🤖 AI Summary
This work addresses the limited cross-domain reusability of existing sparse 3D encoders, which are tightly coupled to specific task objectives, data distributions, policy architectures, and action parameterizations. To overcome this, the authors propose Sparse2Act, a novel framework that leverages end-effector actions as compact geometric supervision signals. By pretraining with masked sparse 3D token modeling aligned to task-space actions, Sparse2Act learns transferable 3D representations decoupled from downstream policies.

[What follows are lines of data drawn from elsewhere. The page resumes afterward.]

Estimated by a model fitted to DFT

Crystal, Theory, Remark, W_sep [J m-2]
Pd2Si(11-21) on a SrAg5(10-10) substrate, ML-r²SCAN+rVV10, -, 2.29
β-W(110) on a PtAl(100) substrate, ML-r²SCAN+rVV10, -, 4.02
Zr3Ge(100) on a NbPd3(001) substrate, ML-r²SCAN+rVV10, -, 4.03
V3B4(001) on a TiAl3(001) substrate, ML-r²SCAN+rVV10, -, 4.21
PdCoO2(01-15) on a LiTl(111) substrate, ML-r²SCAN+rVV10, -, 2.62
PrN(100) on a BiOF(001) substrate, ML-r²SCAN+rVV10, -, 1.13
Mo2N(001) on a CuAl(001) substrate, ML-r²SCAN+rVV10, -, 2.78
SiTe2(01-11) on an YB4(100) substrate, ML-r²SCAN+rVV10, -, 1.75
ZrSi2(001) on a Ba2Nb5O9(001) substrate, ML-r²SCAN+rVV10, -, 1.29
FeAl3Si2(100) on an Ag3Sn(021) substrate, ML-r²SCAN+rVV10, -, 1.8
Mg2Ge(110) on an InGaP2(100) [zincblende (110)] substrate, ML-r²SCAN+rVV10, -, 1.04
MgCu2(111) on a CaCd2Sb2(10-11) substrate, ML-r²SCAN+rVV10, this method failed a lab check: work of separation, 1.53
Pd(100) on a Sr2In2O5(100) substrate, ML-r²SCAN+rVV10, this method failed a lab check: work of separation, 1.82
ZrRh3(110) on a NaYS2(10-14) substrate, ML-r²SCAN+rVV10, this method failed a lab check: work of separation, 2.03
WTe2(001) on a Cu2CdSnTe4(101) substrate, ML-r²SCAN+rVV10, this method failed a lab check: work of separation, 0.26
Ti(0001) on an In4Te3(010) substrate, ML-r²SCAN+rVV10, this method failed a lab check: work of separation, 1.76
P63/mmc Tm(0001) on P63/mmc Cd(10-11), ML-r²SCAN+rVV10, -, 2.31
V(110) on a LiPd(10-11) substrate, ML-r²SCAN+rVV10, -, 3.25
LuVO4(110) on a ZnSiN2(100) substrate, ML-r²SCAN+rVV10, -, 1.24
Bi(01-12) on a LaZn5(10-10) substrate, ML-r²SCAN+rVV10, -, 1.69
CdBr2(0001) on a NdOBr(001) substrate, ML-r²SCAN+rVV10, -, 0.2
Fd-3m C(100) on F-43m CdS(110), ML-r²SCAN+rVV10, -, 2.22
Cmcm Zr3AlN(001) on Cccm SrGa2Te4(010), ML-r²SCAN+rVV10, this method failed a lab check: work of separation, 1.49
BiTi8O7(010) on a Li(100) substrate, ML-r²SCAN+rVV10, -, 1.35
K3OI(100) on a PdSe2(001) substrate, ML-r²SCAN+rVV10, -, 0.76
RuAl(100) on a CdSnP2(110) substrate, ML-r²SCAN+rVV10, this method failed a lab check: work of separation, 4.23
PrHg(110) on a CuInS2(110) substrate, ML-r²SCAN+rVV10, this method failed a lab check: work of separation, 1.87
W2C(101) on a V3Sb(111) substrate, ML-r²SCAN+rVV10, -, 5.36
SrSn2As2(0001) on a tetragonal BaTiO3(110) substrate, ML-r²SCAN+rVV10, this method failed a lab check: work of separation, 0.37
Zn(0001) on a LaSb(100) substrate, ML-r²SCAN+rVV10, -, 1.05
NbC(100) on a ZrNi3(10-10) substrate, ML-r²SCAN+rVV10, -, 3.14
TiN(100) on a Ba5Sb4(100) substrate, ML-r²SCAN+rVV10, this method failed a lab check: work of separation, 0.79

The method achieves an average success rate of 86.9% on LIBERO-10 after only 500 fine-tuning steps, and demonstrates strong generalization by transferring effectively to Meta-World-5 (73.4%) and four real-world robotic tasks (72.5%), significantly advancing cross-domain and sim-to-real transfer capabilities.
📝 Abstract
Explicit 3D representations are attractive for manipulation because they expose object shape, workspace geometry, and robot-object relations in metric coordinates. However, sparse 3D encoders are often learned through downstream task objectives, tying the representation to a particular data distribution, policy architecture, and action parameterization. We introduce Sparse2Act, an observation-action alignment framework for pretraining sparse point-cloud encoders. The key idea is to use task-space end-effector actions as geometric supervision: masked sparse 3D tokens are trained to organize scene features around the workspace motion paired with the observation. After pretraining, only the encoder initialization is reused by downstream policies, allowing them to retain their own architectures and action spaces, including joint-space commands. On the LIBERO-10 benchmark, our method achieves 86.9% average success after 500 fine-tuning steps. The same pretrained encoder supports LIBERO-to-Meta-World cross-domain transfer, achieving 73.4% average success on the Meta-World-5 benchmark. Ablations on the objective and decoder capacity show that the gains come from the masked action-alignment signal and remain useful across downstream action decoders. In real-world experiments, simulation pretraining followed by limited real-data fine-tuning achieves an average success rate of 72.5% across four tasks, demonstrating effective sim-to-real transfer. These results suggest that robot actions can provide compact geometric supervision for reusable sparse 3D representations.